BEIJING, Feb 23 (Reuters) China's top trade official today vowed to intensify her fight against illegally copied goods -- not to fend off complaints from Washington but to spur her own country's ambitions to become a technological power.

Vice Premier Wu Yi oversees Chinese trade and intellectual property, an area where the country's widespread piracy of software, music, films and other goods has provoked constant complaints from multinationals and rising threats from Washington.

But Wu told a meeting of Chinese business executives in Beijing that fighting piracy was crucial to China's own plans to become a technological powerhouse, fuelled by its own inventions.

''Without intellectual property right protection, there cannot be homegrown innovation,'' she said. ''Many of our businesses manufacture but don't innovate.

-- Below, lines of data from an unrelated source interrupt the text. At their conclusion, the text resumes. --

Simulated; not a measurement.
{"formula": "Ti4TaCo5", "space_group": "P4/mmm", "property": "orbital make-up of the electronic states", "method": {"name": "r²SCAN, with Löwdin's projections of the states", "program": "our DFT code", "known_error": "In our tests on 61 crystals, our DFT code and VASP agreed within 0.05 eV on a centre and 1 point on a share nine times in ten, but another choice of orbitals often changes a share by 10 to 60% of itself, and typically moves a centre by 0.1 eV, or by 0.3 for an early metal's d and 0.7 for a metal's p."}, "notes": ["Our DFT code projects the states on free atoms' orbitals, made orthogonal by Löwdin's method, and our own script averages over energy, so counts and shares are approximate.", "A shell's centre is the mean energy of the middle 80% of its filled states, over all its element's atoms, and its marks are the means around their 10% and 90% points. Its count includes its share of the bonds, so a formally empty shell has one too.", "Energies are from the Fermi level, and states are counted down to −12 eV, or −17 for Ti 3d and Ta 5d. A shell may have gaps between its marks, so its centre is a mean and needn't be a level. Weight in a distant band can pull a mark far out, and the centre too.", "Densities of states are of both spins, and are converged to about 5%, except beside narrow peaks and in dips. Those at the Fermi level are averaged over about 0.1 eV, so beside a steep edge they take in its tail.", "The rest of the states lies in shells that aren't named, such as most elements' outer s, or in no orbital, as between the atoms. Most metals' empty p shells aren't projected on, so their neighbours' counts and shares take in part of that weight.", "These states are calculated without spin–orbit coupling, which would split Ta 5d.", "The remaining notes are on the crystal's structure and ground state.", "r²SCAN puts the magnetic metals Cr, Fe and Co too low in energy beside many of their compounds, so one that has been made can seem unstable, most of all where that element is among its competing phases.", "r²SCAN can give a metal moments that are too large, or that the real one lacks, and can choose the wrong order."], "values": {"filled_shells": {"Ti 3d": {"electrons_per_atom": 2.9, "centre_eV": -2.34, "lower_mark_eV": -4.2, "upper_mark_eV": -0.5}, "Ta 5d": {"electrons_per_atom": 4.2, "centre_eV": -2.73, "lower_mark_eV": -4.9, "upper_mark_eV": -0.5}, "Co 3d": {"electrons_per_atom": 7.8, "centre_eV": -2.69, "lower_mark_eV": -4.1, "upper_mark_eV": -1.4}}, "states_at_the_fermi_level_per_eV_per_atom": 0.61, "mean_states_per_eV_per_atom_in_ranges_from_the_fermi_level": {"−1.5 to 0 eV": 0.68, "−0.3 to 0 eV": 0.53, "0 to 0.3 eV": 0.61, "0 to 1.5 eV": 1.28}, "shares_at_the_fermi_level_percent": {"Ti 3d": 53, "Co 3d": 18, "Ta 5d": 14, "the rest": 15}, "states_at_the_fermi_level_per_eV_per_atom_of_its_element": {"Ti 3d": 0.8, "Ta 5d": 0.88, "Co 3d": 0.22}}, "structure": {"cell": {"a": 3.005, "c": 15.039}, "sites": [["Ti", "2g", 0, 0, 0.2033], ["Ti", "2g", 0, 0, 0.401], ["Ta", "1a", 0, 0, 0], ["Co", "1d", 0.5, 0.5, 0.5], ["Co", "2h", 0.5, 0.5, 0.1052], ["Co", "2h", 0.5, 0.5, 0.3022]], "relaxed_in": "r²SCAN", "starting_structure": "a calculated one from the Alexandria database"}, "ground_state": {"method": "r²SCAN", "program": "our DFT code", "energy_above_hull_meV_per_atom": 4, "magnetic_order": "ferromagnetic"}, "notes_on_the_results": {"notes": ["Within 1.5 eV of the Fermi level the density of states, per eV and atom and averaged over about 0.1 eV, is highest (2.68) at +1.20 eV. Within 1.5 eV of the Fermi level it is lowest (0.49) at −0.45 eV."]}, "run_times": {"this_property": ["Our DFT code, r²SCAN single point with density of states (10 atoms, 432 k-points, 2,420-point k-mesh for the density of states, spin-polarised): 42 s on 16 vCPUs (AMD EPYC)."]}}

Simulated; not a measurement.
{"formula": "CaPdP2O7", "space_group": "Imma", "property": "band gap", "method": {"name": "HSE06, without phonons or spin–orbit coupling, but for the values that name the coupling", "program": "dft", "known_error": "We have no test on such crystals, and in our tests on nine compounds of Pd, Pt or Ir without moments, none an oxide, fluoride or chloride, HSE06 missed the measured gap by 0.3 eV on average, either way."}, "notes": ["Coordinates of k are in the reciprocal axes of the conventional cell."], "structure": {"cell": {"a": 5.874, "b": 12.962, "c": 7.26}, "sites": [["Ca", "4a", 0, 0, 0], ["Pd", "4c", 0.25, 0.25, 0.25], ["P", "8h", 0, 0.1398, 0.5616], ["O", "4e", 0, 0.25, 0.6633], ["O", "8h", 0, 0.0574, 0.7031], ["O", "16j", 0.2191, 0.1374, 0.4434]], "relaxed_in": "r²SCAN", "starting_structure": "a calculated one from the Materials Cloud three-dimensional crystals database, as copied in the data set Massive Atomic Diversity"}, "values": {"band_gap_eV": 2.37, "gap_type": "indirect, but nearly direct", "valence_top_at": "zone-boundary point k = (0, 1, 0)", "conduction_bottom_at": "zone-boundary point k = (0, 0.5, 0.5)", "least_direct_gap_eV": 2.39, "least_direct_gap_at": "zone-boundary point k = (0, 0.5, 0.5)", "band_gap_with_spin_orbit_eV": 2.37}, "ground_state": {"method": "r²SCAN", "program": "dft", "energy_above_hull_meV_per_atom": 0, "band_gap_eV": 0.77, "magnetic_order": "none"}, "notes_on_the_results": {"notes": ["Spin–orbit coupling doesn't change the gap in r²SCAN on this structure, and so is taken not to change HSE06's."]}, "run_times": {"this_property": ["HSE06 single point with band energies (22 atoms, 75 k-points, bands at 2 k-points): 2.1 min on 16 vCPUs (AMD EPYC).", "r²SCAN+SOC single point with band energies (22 atoms, 72 k-points, with a search for the band edges): 7.0 min on 16 vCPUs (AMD EPYC).", "Together these used 2.4 vCPU-hours.", "Of these, the runs added for a study of the band edges with spin–orbit coupling used 1.9 vCPU-hours."]}}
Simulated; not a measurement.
{"formula": "Rb3LuF6", "space_group": "C2/m", "property": "spin–orbit splittings at the band edges", "method": {"name": "r²SCAN with spin–orbit coupling", "program": "dft", "known_error": "In our tests on 11 semiconductors with no atom heavier than tellurium, r²SCAN's split-off energies were typically 5% under the measured ones (in Carrier and Wei, arXiv:cond-mat/0403409), while its gaps are usually too narrow, and its spin splittings have had only one test against measurement (Sakano et al., arXiv:1205.3005)."}, "notes": ["The bands, and so the gap, were made self-consistent with spin–orbit coupling, with no atom moved.", "The crystal has an inversion, which with time reversal keeps every level twofold, so no band's spins are split.", "r²SCAN puts lutetium's filled 4f level too high, so it may form the valence top here or mix into it, where a real crystal's doesn't.", "The remaining notes are on the crystal's structure and ground state.", "r²SCAN puts Lu's filled 4f levels above fluorine's 2p band, so a fluoride's gap can be too narrow in r²SCAN. In our tests two Lu fluorides' gaps lay 1.2 to 1.3 eV under those with Y in place of Lu, against 0.2 to 0.3 in HSE06.", "The gap of a halide in r²SCAN is typically 25 to 35% too narrow, by our tests."], "caution": "The crystal's structure or ground state is in some doubt; see the notes after the results.", "structure": {"cell": {"a": 11.231, "b": 6.548, "c": 6.708, "beta": 123.7}, "sites": [["Rb", "2a", 0, 0, 0], ["Rb", "4i", 0.244, 0, 0.7274], ["Lu", "2d", 0, 0.5, 0.5], ["F", "4i", 0.2892, 0, 0.1803], ["F", "8j", 0.0646, 0.2717, 0.3519]], "relaxed_in": "r²SCAN", "starting_structure": "a calculated one from the Alexandria database"}, "values": {"r²SCAN_gap_without_the_coupling_eV": 5.82, "r²SCAN_gap_with_the_coupling_eV": 5.18, "valence_top_at": "Γ", "conduction_bottom_at": "Γ", "valence_spin_splitting_meV": 0, "valence_spin_splitting_coefficient_α_eV_Å": 0, "conduction_spin_splitting_meV": 0, "conduction_spin_splitting_coefficient_α_eV_Å": 0}, "ground_state": {"method": "r²SCAN", "program": "dft", "energy_above_hull_meV_per_atom": 9, "magnetic_order": "none"}, "notes_on_the_results": {"notes": ["Without the coupling, neither edge is a threefold level that lies clear of the other bands, so no split-off energy is given.", "The remaining notes are on the crystal's structure and ground state.", "The crystal lies 9 meV per atom above another structure of this formula, one built by analogy with a form of Rb₃LuCl₆, in space group C2/c."]}, "run_times": {"this_property": ["r²SCAN+SOC single point with band energies (10 atoms, 48 k-points, with a search for the band edges over many further k-points): 18 s on 16 vCPUs (Intel Xeon)."]}}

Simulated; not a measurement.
{"formula": "Na3LiZr2Se6", "space_group": "C2/m", "property": "band gap under pressure", "method": {"name": "r²SCAN, from cells of slightly less and more volume with the shape and atoms relaxed, at 0 K", "program": "dft", "known_error": "In our tests of r²SCAN on nine mostly stiff crystals without moments, the gap's dE/d ln V was on average 1.0 eV from the measured one and its dE/dP 7 meV per GPa, though a soft crystal's error per GPa can be many times that."}, "notes": ["The remaining notes are on the crystal's structure and ground state.", "The gap in r²SCAN is typically 20 to 30% too narrow, by our tests."], "structure": {"cell": {"a": 6.844, "b": 11.856, "c": 7.225, "beta": 108.46}, "sites": [["Na", "2a", 0, 0, 0], ["Na", "4g", 0, 0.3378, 0], ["Li", "2d", 0, 0.5, 0.5], ["Zr", "4h", 0, 0.1676, 0.5], ["Se", "4i", 0.2274, 0, 0.7215], ["Se", "8j", 0.2476, 0.3267, 0.7218]], "relaxed_in": "r²SCAN", "starting_structure": "a calculated one, made by putting other elements into a structure from the Materials Project or the Crystallography Open Database and relaxing it with the learned potential PET-OMat"}, "values": {"gap_slope_with_pressure_meV_per_GPa": -53.1, "gap_slope_with_log_volume_eV": 2.16, "least_direct_gap_slope_with_log_volume_eV": 1.48, "hydrostatic_bulk_modulus_GPa": 40.6}, "ground_state": {"method": "r²SCAN", "program": "dft", "energy_above_hull_meV_per_atom": 0, "band_gap_eV": 1.54, "magnetic_order": "none"}, "notes_on_the_results": {"notes": ["With 2% less and more volume (steps of 0.02 in ln V), and the shape and atoms relaxed, the pressure changes by +0.85 and −0.77 GPa, which is a bulk modulus of 40.6 GPa. Each 1% of volume changes a by 0.30%, b by 0.30% and c by 0.40%, and the angles too.", "The r²SCAN gap changes by −44 meV when squeezed and by +42 meV when stretched, so dE/d ln V is 2.16 eV and dE/dP is −53.1 meV per GPa.", "The least direct gap changes by −30 meV when squeezed and by +29 meV when stretched, so its dE/d ln V is 1.48 eV and its dE/dP is −36.4 meV per GPa."]}, "run_times": {"this_property": ["r²SCAN relaxation in a fixed cell, 7 runs (12 atoms, 180 k-points): from 12 s (1 step) to 45 s (5 steps) on 16 vCPUs (Intel Xeon), summing to 3.0 min.", "r²SCAN single point with band energies, 3 runs (12 atoms, 36 k-points, bands at 44 k-points): 23 to 24 s each on 4 vCPUs (Intel Xeon), summing to 71 s.", "Together these used 53 vCPU-minutes."]}}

''We must be crystal clear that our country's still has far to go in protecting intellectual property rights.'' At the meeting, officials and two Chinese major businesses associations pledged to reject pirated goods, especially software, and to neither buy nor sell counterfeits.

Taking up a theme that has dominated China's state media in recent months, Chinese executives said their country would remain a technological lightweight unless it strengthens protection of patents, copyrights and trademarks.

''Compared to industrially developed countries, we haven't done nearly enough to protect and encourage businesses' intellectual innovation,'' said Chen Jinhua, the President of the China Enterprise Confederation, which represents many of China's biggest businesses.

Chen said Chinese businesses owned just three in 10,000 of the patents and other intellectual property held in the goods they make.

But most of the pressure on China about counterfeits is coming from Washington, which has responded warily to Beijing's past promises to stamp out pirates. This month, the United States Trade Representative Rob Portman issued a report that promised concerted action.

''IPR protection is one of China's greatest shortcomings,'' said the report. ''The volume of counterfeit goods from China seized at the US border continues to rise.'' Wu Yi also said widespread piracy was hurting China's attractiveness to foreign investors.

''These problems are not only...constraining healthy economic development, they are having a bad effect on our country's reputation and image'', she said.